Particular animals such as lions and chimpanzees carried a big focus because of dropping population numbers and loss of their natural habitat. Theresa Mundita Lim of the Biodiversity Management Bureau in the Philippines said that these animals “play a critical role in our planet’s ecosystem. They act as pollinators, control pests and are a source of food and income.”
The new measures say that killing of these animals becomes illegal on an international level, though not all countries are involved. Their newest additions to the list are the most that have been put together in one meeting, and more people attended the latest meeting than ever before. While not all animals made the no-kill list, those without high priority still are protected by the group’s appendix II that hopes for increased conservation efforts. This is the group in which lions, giraffes and leopards fall into.

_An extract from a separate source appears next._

Simulation summary

Within PBEsol, Ti2TaWN4 [P3m1] (+1.5% biaxial strain in the (0001) plane) is found to have a volume of 10 Å^3/atom. HfNb3S8 [P2/m] was studied in PBE+D3(BJ), where its volume equals 19 Å^3/atom.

Other animals that were a bit more surprising include 10 different species of vultures, and a number of sharks that include the blue shark and whale shark. KerriLynn Miller is a shark conservation expert, and she said that “In some regions, the newly protected shark species have experienced population declines of 50 percent or more.” Blue sharks were particularly at risk before the sanctions due to overfishing.
“They’re the most highly fished sharks in the world,” Matt Collis of the International Fund for Animal Welfare said. “With 20 million caught around the world each year, but they’re also the most migratory, so they’re vulnerable to fisheries everywhere. This puts pressure on countries to commit to international protection.” These sharks can often be spotted swimming around African countries such as Madagascar, but will now be protected.
To make sure that the countries that have signed onto this pact are actually following through, one of the new guidelines will also come with compliance reviews. There aren’t harsh punishments for governments that are caught not following the protections, but conservationist Max Bello says “It does work. It needs more (authority) for sure, but you can use it. It’s actually a very good tool…A year or two ago, I was helping some group in Peru in the coast of the South Pacific and we used CMS to convince the government of Peru to protect the giant mantas that come from Ecuador every year.”
One region in particular that the CMS is hoping to get on board is Asia. Currently, many of the Asian countries are missing from the list, and China is the most notable of the group. “We’re trying to work to bring China onboard as a member of the convention,” Bradnee Chambers said. “We have been engaging them and they are actually doing quite a bit.” One positive step is getting China to ban shark fin soup, which Chambers said required “positive engagement within the country to see how to find solutions instead of just bashing the country and looking at the negative side.”
The United States, Canada and Russia are also surprising absences from the list. Susan Lieberman of the Wildlife Conservation Society says that “We strongly encourage the countries that are not currently parties to CMS, including several world powers with large areas of terrestrial and marine habitat for wild migratory animals, to join the convention.”
She added that “We can only achieve our conservation and sustainable development objectives through close collaboration on transboundary issues, and we look forward to supporting the international community on these efforts moving forward.” In North America, there are more than 1,200 endangered animals, including the California Condor and Kemp’s Ridley sea turtle that can migrate from Mexico to the United States and vice versa.